By comparison, commanders and first sergeants who spoke with In From the Cold could not remember a single instance when junior personnel moved to a new assignment while being investigated. On the other hand, most could recall examples of junior personnel--particularly enlisted members--who had PCS moves delayed or cancelled, due to an investigation. They view the SLMO statement--and Goldfein's reassignment in 2006 and 2007 --as more proof of a double-standard.
Other Air Force members challenged the service's timeline of events, which was offered to explain General Goldfein's PCS moves. A senior USAF law enforcement official noted that Goldfein was actually questioned on two occasions by the DCIS, as outlined in the IG report. While the last interview took place in January of this year, DCIS investigators also spoke at length with General Goldfein on 14 September 2007, well before the probe ended.
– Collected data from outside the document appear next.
Experiments find that KH2PO4 (I-42d, r63, unclamped) has a Pockels coefficient of 10.5 pm/V.
Experiments find that GaAs (F-43m, at 3390 nm, zincblende, r41) has a Pockels coefficient of 1.44 pm/V.
Experiments find that Sr0.25Ba0.75Nb2O6 (at 633 nm, tungsten bronze, effective rc = r33-(no/ne)^3 r13, clamped) has a Pockels coefficient of 41 pm/V.
Experiment gives LiNbO3 (at 3390 nm, r33, clamped) a Pockels coefficient of 28 pm/V.
Experiment gives RbTiOPO4 (r33) a Pockels coefficient of 39.6 pm/V.
Experiment gives In0.9Ga0.1As0.23P0.77 (F-43m, at 1320 nm, zincblende, r41) a Pockels coefficient of 1.34 pm/V.
Experiment gives CdTe (at 23350 nm, cubic (-43m), r41) a Pockels coefficient of 5.47 pm/V.
Experiment gives KNbO3 (at 633 nm, r51, unclamped, absolute value, ferroelectric mm2 phase) a Pockels coefficient of 105 pm/V.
| Crystal | Bandgap (eV) |
|---|---|
| Pb5Sb8S17 | 1.5 |
| LaOBiS2 | 1.0 |
| Ca2GeGa2S6O | 3.15 |
| CdAg2(PS3)2 | 2.49 |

NdBa0.5Sr0.5Co1.9Cu0.1O5 (P4/mmm, powder, tetragonal double perovskite, oxygen content 5+delta) was studied experimentally, and its unit cell equals a = 3.84 Å, c = 7.69 Å.
As measured, CaMn(SiO3)2 (bustamite, triclinic, A-centred cell, Z = 6) is found to have a unit cell of a = 7.74 Å, b = 7.16 Å, c = 13.82 Å.
As measured, ThMg2 (Fd-3m, β, MgCu2 type) is found to have a unit cell of a = 8.57 Å.
Cs2AgAlF6 (R-3m, 12L elpasolite, Cs2NaCrF6 type) was studied experimentally, and its unit cell equals a = 6.27 Å, c = 30.75 Å.
(NH4)2In2Ge2Se8 was studied experimentally, and its unit cell equals a = 7.64 Å, b = 12.47 Å, c = 18.22 Å.
As measured, Ag2S (argentite (II), cubic, 462 K) is found to have a unit cell of a = 4.87 Å.
As measured, Na2Si2O5 (orthorhombic high-temperature form) is found to have a unit cell of a = 6.43 Å, b = 15.45 Å, c = 4.91 Å.
As measured, K2ZrF6 (orthorhombic) is found to have a unit cell of a = 6.94 Å, b = 11.4 Å, c = 6.58 Å.
HgSe was studied experimentally, and its unit cell equals a = 6.08 Å.
As measured, Ca2Al(OH)6ClO4 is found to have a unit cell of a = 5.75 Å, c = 9.5 Å.
KIrO3 (Pn-3, KSbO3 type) was studied experimentally, and its unit cell equals a = 9.49 Å.
PbGeS3 (monoclinic) was studied experimentally, and its unit cell equals c = 6.83 Å.
As measured, V2O5 (orthorhombic) is found to have a unit cell of a = 11.48 Å, b = 4.36 Å, c = 3.55 Å.
LiNbO3 (R3c, congruent composition, 298 K) was studied experimentally, and its unit cell equals a = 5.15 Å, c = 13.86 Å.
As measured, Li3Bi (BiF3 type (D03)) is found to have a unit cell of a = 6.72 Å.
FeSO4F (triclinic) was studied experimentally, and its unit cell equals a = 5.07 Å, b = 5.08 Å, c = 7.34 Å.
Na2S4 (I-42d, tetragonal) was studied experimentally, and its unit cell equals a = 9.6 Å, c = 11.79 Å.
As measured, Tb2O2SO4 (powder, orthorhombic) is found to have a unit cell of b = 4.04 Å.
As measured, NaF (Fm-3m, villiaumite, rock salt, 298 K) is found to have a unit cell of a = 4.63 Å.
As measured, SrAl12O19 (P63/mmc, magnetoplumbite, along a) is found to have a unit cell of a = 5.57 Å.
Cu5FeS4 (powder, cubic bornite, rapidly cooled, twinned tetragonal superstructure) was studied experimentally, and its unit cell equals a = 21.88 Å.
As measured, ZrMo2H3.98 (I41/a, tetragonal, air-exposed hydride, H content estimated) is found to have a unit cell of a = 5.6 Å, c = 8.08 Å.
NH4ClO4 (orthorhombic) was studied experimentally, and its unit cell equals a = 9.2 Å, b = 5.82 Å, c = 7.45 Å.
As measured, NH4Br (Fm-3m, β, NaCl type) is found to have a unit cell of a = 6.91 Å.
Measurements on K0.84Na0.16AlSi3O8 (powder, adularia, cold-pressed powder, 10 kHz, ionic mechanism favoured but not proven, 673 to 1173 K) yield an activation energy of ionic conduction of 83 kJ/mol.
Measurements on Li0.45La0.85ScO3 (Pnma, ceramic, orthorhombic perovskite, total conductivity (bulk plus grain boundary), nominal composition, for Li) yield an activation energy of ionic conduction of 61 kJ/mol.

Al0.2Ga0.8Sb and Cs3(Sb0.43Bi0.57)2Br9 have gaps of 0.94 and 2.11 eV, respectively.

It takes about 0.17 eV to lift an electron across the gap of Sb1.97Cr0.03Te3.

The valence and conduction bands of Ca3AlSb3 are separated by about 0.65 eV.

What is the gap of AgSb0.3Bi2.7S5? It is 0.6 eV.

The gap of Ca2InSbO6 is approximately 4.5 eV.

The gap of Ga0.832In0.168As0.134Sb0.866 is 0.56 eV.

Cerium antimonide is a metallic conductor, and has no gap.

SrPt2Sb2 is a metallic conductor, and has no gap.

Aluminium antimonide (AlSb) has a gap of 1.6 eV.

Reported measurements

Measurements on Be3N2 (Mn2O3 type) yield a density of 2.7 g/cm³.
Measurements on MnSO4(H2O)5 (triclinic) yield a density of 2.1 g/cm³.
By experiment, one obtains for Ag0.93Cu1.07S (I, cubic, X-ray density, 469 K) a density of 6.3 g/cm³.
By experiment, one obtains for Cd(NH4)2(SO4)2(H2O)6 a density of 2.1 g/cm³.
By experiment, one obtains for FeSO4(H2O)5 (siderotile) a density of 2.2 g/cm³.
Measurements on Gd3Co (Pnma, Fe3C type, X-ray density) yield a density of 8.3 g/cm³.
By experiment, one obtains for Gd3Ga5O12 a density of 7.1 g/cm³.
By experiment, one obtains for P (violet) a density of 2.3 g/cm³.
Measurements on Tl2SiF6(H2O)2 (hexagonal) yield a density of 5.7 g/cm³.
Measurements on Na7.33Ag0.67Ge4Se10 (monoclinic, X-ray density) yield a density of 4 g/cm³.
Measurements on LaSI (Pbca, orthorhombic) yield a density of 5.2 g/cm³.
By experiment, one obtains for Dy (hcp, 297 K) a density of 8.6 g/cm³.
By experiment, one obtains for ZnF2 (298 K) a density of 5 g/cm³.
Measurements on HfB (cubic) yield a density of 13 g/cm³.
By experiment, one obtains for C (graphite, theoretical pore-free crystal density) a density of 2.3 g/cm³.
By experiment, one obtains for SiO2 (amorphous, film, plasma-deposited, average, contains 2-9 at.% H) a density of 2.3 g/cm³.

Measured properties

- ZnS (polycrystal, DC, 298 K): static permittivity (measured) 8.7
- NH3 (solid, solid, below melting point, 194 K): static permittivity (measured) 4.83
- BN (ceramic, hexagonal, hot-pressed, at 5 GHz, read from curve): static permittivity (measured) 4.78
- SnO2 (at 10 kHz-10 GHz, along c, 298 K): static permittivity (measured) 9
- Al6Si2O13 (ceramic, mullite): static permittivity (measured) 5
- CaCO3 (calcite): static permittivity (measured) 7.4
- TiO2 (film, anatase, DC): static permittivity (measured) 31
- K0.8Na0.2NbO3 (orthorhombic, clamped, poled along [001]C, multidomain, along c, 298 K): static permittivity (measured) 141
- Li2.12Mg3ZrO6 (ceramic, at microwave frequency, nominal composition with excess Li): static permittivity (measured) 12.8
- PbZr0.245Ti0.385Mg0.125Nb0.25O3 (ceramic, poled, eps33 at constant stress): static permittivity (measured) 2406
- Bi0.5Na0.5Ti0.95Mn0.05O3 (film, perovskite, at 100 kHz, sol-gel film on LaNiO3/Si, some pores, 298 K): static permittivity (measured) 314
- Pb0.975Sr0.02Ag0.005Zr0.52205Ti0.46295Nb0.015O3 (ceramic, poled, eps33 at constant stress): static permittivity (measured) 2080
In the laboratory, LaAgOS (P4/nmm, for La-O) shows a bond length of 2.37 Å. In the laboratory, Na2CuF4 (shortest equatorial bonds of elongated CuF6 octahedron, for Cu-F) shows a bond length of 1.91 Å. In the laboratory, Nb3Te4 (zigzag chains along c, for Nb-Nb) shows a bond length of 2.97 Å. According to lab measurements, MgI2 (for Mg-I) has a bond length of 2.94 Å. In the laboratory, Mg2SiO4 (Pnma, forsterite, Si-O(1) bond, for Si-O, 1873 K) shows a bond length of 1.623 Å. According to lab measurements, LiI (Fm-3m, NaCl type, for Li-I) has a bond length of 3.02 Å. According to lab measurements, H3PO4 (P21/c, monoclinic, to O(III), for P-O, 298 K) has a bond length of 1.57 Å. According to lab measurements, GdS (Fm-3m, NaCl type (B1), for Gd-S) has a bond length of 2.78 Å. According to lab measurements, SbCl5 (axial, molecular solid, for Sb-Cl, 243 K) has a bond length of 2.33 Å. According to lab measurements, BaN2 (for N-N) has a bond length of 1.22 Å. In the laboratory, Ce2C3 (for C-C) shows a bond length of 1.276 Å. In the laboratory, Sm2O3 (Mn2O3 type, mean M-O distance, six-coordinate metal, for Sm-O) shows a bond length of 2.32 Å. According to lab measurements, Cs (for Cs-Cs, 263 K) has a bond length of 5.309 Å. According to lab measurements, Bi2S3 (bismuthinite, shortest, six-coordinated Bi site, for Bi-S) has a bond length of 2.67 Å. According to lab measurements, Fe4Al18Si8O46(OH)2 (C2/m, staurolite, mean of 4 bonds, for Si-O) has a bond length of 1.641 Å. In the laboratory, Ca(IO3)2(H2O)6 (shortest of three I-O bonds, for I-O) shows a bond length of 1.78 Å.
Mn (for Mn-Mn) was studied experimentally, and its bond length equals 2.24 Å. PuAl2 (Fd-3m, Cu2Mg type, Al-rich, for Al-Al) was studied experimentally, and its bond length equals 2.775 Å. As measured, Sr (fcc, atomic spacing along slip direction, for Sr-Sr) is found to have a bond length of 4.31 Å. NiZr (crystalline compound, shortest Zr-Zr distance, for Zr-Zr) was studied experimentally, and its bond length equals 3.26 Å. As measured, TiO2 (Pbca, brookite, Ti-O(Ib) bond, shortest, for Ti-O, 553 K) is found to have a bond length of 1.87 Å. As measured, AgZnF3 (Pm-3m, perovskite, for Zn-F) is found to have a bond length of 1.99 Å. MnF2 (P42/mnm, rutile, mean over the coordination polyhedron, for Mn-F) was studied experimentally, and its bond length equals 2.12 Å. InSe (amorphous, for In-Se) was studied experimentally, and its bond length equals 2.6 Å.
Laboratory data

When AlBeSiO4(OH) (euclase, monoclinic) is measured, the monoclinic angle β is 100 °.

Researchers measured Se3S5 (gamma-sulfur type, monoclinic, approximate composition) and found that its monoclinic angle β is 124 °.

When (NH4)2SeS2O6 (monoclinic) is measured, the monoclinic angle β is 102 °.

Researchers measured Rb3(AlS2)3(GeS2)7 and found that its monoclinic angle β is 91 °.

When Na3B3O4(OH)4 (293 K) is measured, the monoclinic angle β is 98 °.

When NaPO3 (β (Kurrol's salt)) is measured, the monoclinic angle β is 119 °.

Researchers measured NaB5O6(OH)4(H2O)3 (sborgite) and found that its monoclinic angle β is 113 °.

Researchers measured PbSeO4 (monoclinic) and found that its monoclinic angle β is 103 °.

Researchers measured Pb7As9S20 (rathite I) and found that its monoclinic angle β is 99 °.

Researchers measured Bi6Zn2Ta4O21 (H-BZT, high-temperature β, monoclinic zirconolite type) and found that its monoclinic angle β is 101 °.

Researchers measured WO2 (powder, commercial powder) and found that its monoclinic angle β is 121 °.

When Al(SO4)(OH)(H2O)5 (jurbanite, P2_1/n setting) is measured, the monoclinic angle β is 102 °.

Researchers measured Sm2O3 (B-type) and found that its monoclinic angle β is 100 °.

Researchers measured LiAl0.10Mn0.90O2 (powder, monoclinic) and found that its monoclinic angle β is 116 °.

When BaAl2Ge2O8 (celsian type) is measured, the monoclinic angle β is 115 °.

Researchers measured MgSiO3 (low clinoenstatite, 300 K) and found that its monoclinic angle β is 108 °.

Researchers measured OsF5 (RhF5 type) and found that its monoclinic angle β is 100 °.

When TlCl3 (AlCl3 type) is measured, the monoclinic angle β is 110 °.

Researchers measured FeAl3 (monoclinic) and found that its monoclinic angle β is 108 °.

For YBa₂Cu₃O₆, the forbidden gap is 1.7 eV. Consider UO₃, which has a forbidden gap of around 2.3 eV. For InSbMoO₆, the forbidden gap is 2.9 eV. Bi₄Br₃IO₄'s forbidden gap is 2.02 eV.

Another Air Force law enforcement source questioned claims that the general was not a target of the inquiry. Noting that General Goldfein was advised of his rights before the September interview, the source said that action constitutes "a reasonable belief that [the subject] may have committed an offense or crime." The law enforcement official also observed that "witnesses can quickly become subjects in an investigation," depending on what is revealed.
Additionally, the IG report lists 10 different violations of the Uniform Code of Military Justice (UCMJ) that "may apply" to the Thunder Vision inquiry. To date, no one--including Major General Goldfein--has been charged with a UCMJ offense that would require an Article 32 hearing (similar to a civilian grand jury), or a courts-martial. The sanction imposed on Goldfein was characterized as an "administrative action." The U.S. Attorney's Office in Las Vegas, which also looked into the matter, also declined to press criminal charges.
While some Air Force members will complain that the general received only a "slap on the wrist," the penalty will likely derail his career. One Air Force civilian, who has followed Goldfein's climb through the ranks, described him as a "fair-haired boy"--until the scandal broke.
In the wake of the Thunder Vision report, Mr. Wynne and the Air Force Chief of Staff, General Michael Moseley, issued a letter on "Senior Leader Responsibilities in Ethics." In their memorandum, dated 26 March, Wynne and Moseley reminded USAF senior officials that "we collectively set the Air Force's ethical tone and serve as the example for all Air Force members and employees."
Cynics found a hint of irony in the letter signed by Moseley. The Chief of Staff was among those scrutinized in the Thunder Vision probe. Investigators found that General Moseley had a personal relationship with Ed Shipley, the president of SMS, and even spent the night at Shipley's home--while the firm was bidding for the Thunderbirds audiovisual contract.
Moseley told the DCIS that the contract did not come up during his stay at Shipley's Pennsylvania residence. Shipley's partner, General Hornburg, was also present for the visit, which occurred in July 2005, when the retired general was supposedly in a "cool down" period that prevented official contacts with the Air Force.